When looking at the ergonomic performance of a caster, there are typically two main areas that have the most impact:
- push/pull forces, which is the force needed to start and continue moving a cart; and
- swivelling force, which is the force needed to swivel out a caster to move in a new direction.
To have an ergonomically sound caster, these forces need to be reduced so the user can move the material handling cart more easily. With easier movement of the cart, risk of injury to the user is reduced.
Caster Swivelling Force
Swivelling force refers to the force required to swivel the wheel. Swivelling force is highest when moving the caster wheels from a direction 90 degrees from their current position. Since this is the highest force, by reducing it, the overall ergonomic performance of the caster will increase significantly.
So, how can swivelling force be reduced?
Caster technology offers four ways swivelling force can be reduced:
- Bearing structure in the swivel head (which can range from roller, precision ball, tapered etc.),
- The right wheel material (polyurethane, solid elastomer, hard rubber etc.),
- A dual or triple wheel caster configuration, or
- Increasing the swivel offset.
Let’s focus on #4: increasing the swivel offset. The swivel offset is the distance between the centre of the king pin and the centre of the wheel axle.
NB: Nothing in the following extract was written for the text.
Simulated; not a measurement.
{"formula": "Mg2CrWO6", "space_group": "P2_1/c", "property": "magnetic ground state among collinear orders", "method": {"name": "r²SCAN+U (U = 1 eV on Cr and 3 eV on W)", "program": "dft", "known_error": "On oxides and halides with a U in our tests, it told rightly whether a magnet has a net moment or is an antiferromagnet in 158 of 184, missed measured ordered moments by 0.3 μB on average, and gave an order to 10 of 11 that really have none. Its competing phases and elements may have used any of our builds. Put on one zero, their energies agreed within 0.13 meV per atom in nine of ten, but about one magnetic run in fifty ended in another state."}, "notes": ["The moments are spins alone, and a site's is that within a sphere whose radius is about 0.4 of its atom's shortest bond. That holds only a third to three quarters of a 4d or 5d ion's spin.", "The values with spin–orbit coupling rest on a further run, with no atom moved and the spins started along c. All the others leave it out.", "The gap in r²SCAN+U may be too narrow, but a U on Mo or W can also open a gap in a crystal that is really a metal.", "The magnetic orders were compared without spin–orbit coupling, which is strong on W, and can change which is lowest."], "caution": "Some of these results are doubtful; see the notes after them.", "values": {"magnetic_order": "ferromagnetic", "kind_of_order_is_decided_in_this_method": true, "net_moment_μB_per_formula_unit": 4.0, "magnetisation_T": 0.46, "site_moments_μB": {"Cr": 2.48, "W": 0.46}, "with_spin_orbit": {"sizes_of_spin_moments_μB": {"Cr": 2.48, "W": 0.44}, "net_spin_moment_μB_per_formula_unit": 3.97}, "without_it_on_the_same_k_points": {"sizes_of_spin_moments_μB": {"Cr": 2.48, "W": 0.46}, "net_spin_moment_μB_per_formula_unit": 4.0}, "list_of_orders": [{"order": "parallel spins", "energy_meV_per_magnetic_atom": 0}, {"order": "spins opposed in none of the Cr–W pairs at 3.67 Å, half at 3.75 Å and none of the Cr–Cr pairs at 5.10 Å", "energy_meV_per_magnetic_atom": 4.7}, {"order": "spins opposed in none of the Cr–W pairs at 3.67 Å, all at 3.75 Å and none of the Cr–Cr pairs at 5.10 Å", "energy_meV_per_magnetic_atom": 8.2}, {"order": "spins opposed in all of the Cr–W pairs at 3.67 Å, none at 3.75 Å and none of the Cr–Cr pairs at 5.10 Å", "energy_meV_per_magnetic_atom": 30}, {"order": "Cr opposed to W (spins opposed in all of the Cr–W pairs at 3.67 Å, all at 3.75 Å and none of the Cr–Cr pairs at 5.10 Å)", "energy_meV_per_magnetic_atom": 38}]}, "structure": {"cell": {"a": 5.105, "b": 5.282, "c": 9.049, "beta": 124.13}, "sites": [["Mg", "4e", 0.2484, 0.0482, 0.7476], ["Cr", "2a", 0, 0, 0], ["W", "2d", 0.5, 0, 0.5], ["O", "4e", 0.126, 0.0765, 0.251], ["O", "4e", 0.2436, 0.6781, 0.0609], ["O", "4e", 0.3937, 0.1824, 0.0718]], "relaxed_in": "r²SCAN+U (U = 1 eV on Cr and 3 eV on W)", "starting_structure": "a calculated one from the Alexandria database"}, "ground_state": {"method": "r²SCAN+U", "program": "dft", "energy_above_hull_meV_per_atom": 104}, "notes_on_the_results": {"notes": ["By their coarse meshes of k-points, the list's energies can be several meV off.", "Another structure of this formula, one from the Materials Project in space group P1, lies 22 meV per atom below the crystal.", "The lowest calculated mixture of competing phases rests on the fitted energy of W, with which that metal's compounds are usually off by 0.1 eV for each of its atoms, and seldom by over 0.3. Alloys and other metal-rich compounds of W are left out in r²SCAN+U, and one of them might lower the mixture.", "This is the lowest state found from 18 collinear starts. The list's distances and energies, per Cr or W atom, are from rougher runs with fewer k-points, on the structure relaxed from parallel spins. With the two compared states relaxed and with the full k-points, the best other state of short period (spins opposed in none of the Cr–W pairs at 3.67 Å, all at 3.75 Å and none of Cr–Cr at 5.10 Å) lies 6.1 meV per Cr or W atom higher. An order that turns over less often, as with two layers up and two down, or unevenly, as with one spin in four, lies closer to parallel spins, at +3.9 meV per Cr or W atom with the full k-points, but isn't counted as the best other state. The gap depends on the magnetic order: on the k-points of the final runs in r²SCAN+U, an order with opposed spins at +6.1 meV per Cr or W atom has a gap about 0.3 eV wider than the given order's. The list leaves out further states, from +14.0 up.", "The electrons with a U may settle in several states, and this is the lowest that a search found in this cell."]}}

Theory behind torque (or twisting force) suggests that the larger the moment arm (the distance between the center of the swivel head and the center of the axle bolt), the less force will be required from the user to get the necessary twisting force to swivel out or turn a caster.
The equation that shows this is:
τ = r x F
τ is torque/twisting force
r is radius of the arm, or in this case the swivel offset distance
F is the force applied to the swivel head of the caster
A good way to understand how a large offset reduces twisting force is comparing it to a lever. A lever of a small arm requires more energy to pull than a longer lever. In a similar way, a longer offset makes it easier to “swivel out” the caster in the direction of travel.
Keep in mind that this is an over simplification of what really happens, but this shows the fundamentals of how the increased moment arm (offset) helps reduce the swivelling force.
By increasing the offset and therefore reducing the swivel force, less exertion is required to swivel the caster out. With less force required to swivel the casters, workplace ergonomics is improved thereby reducing material handling injuries caused by pushing and pulling.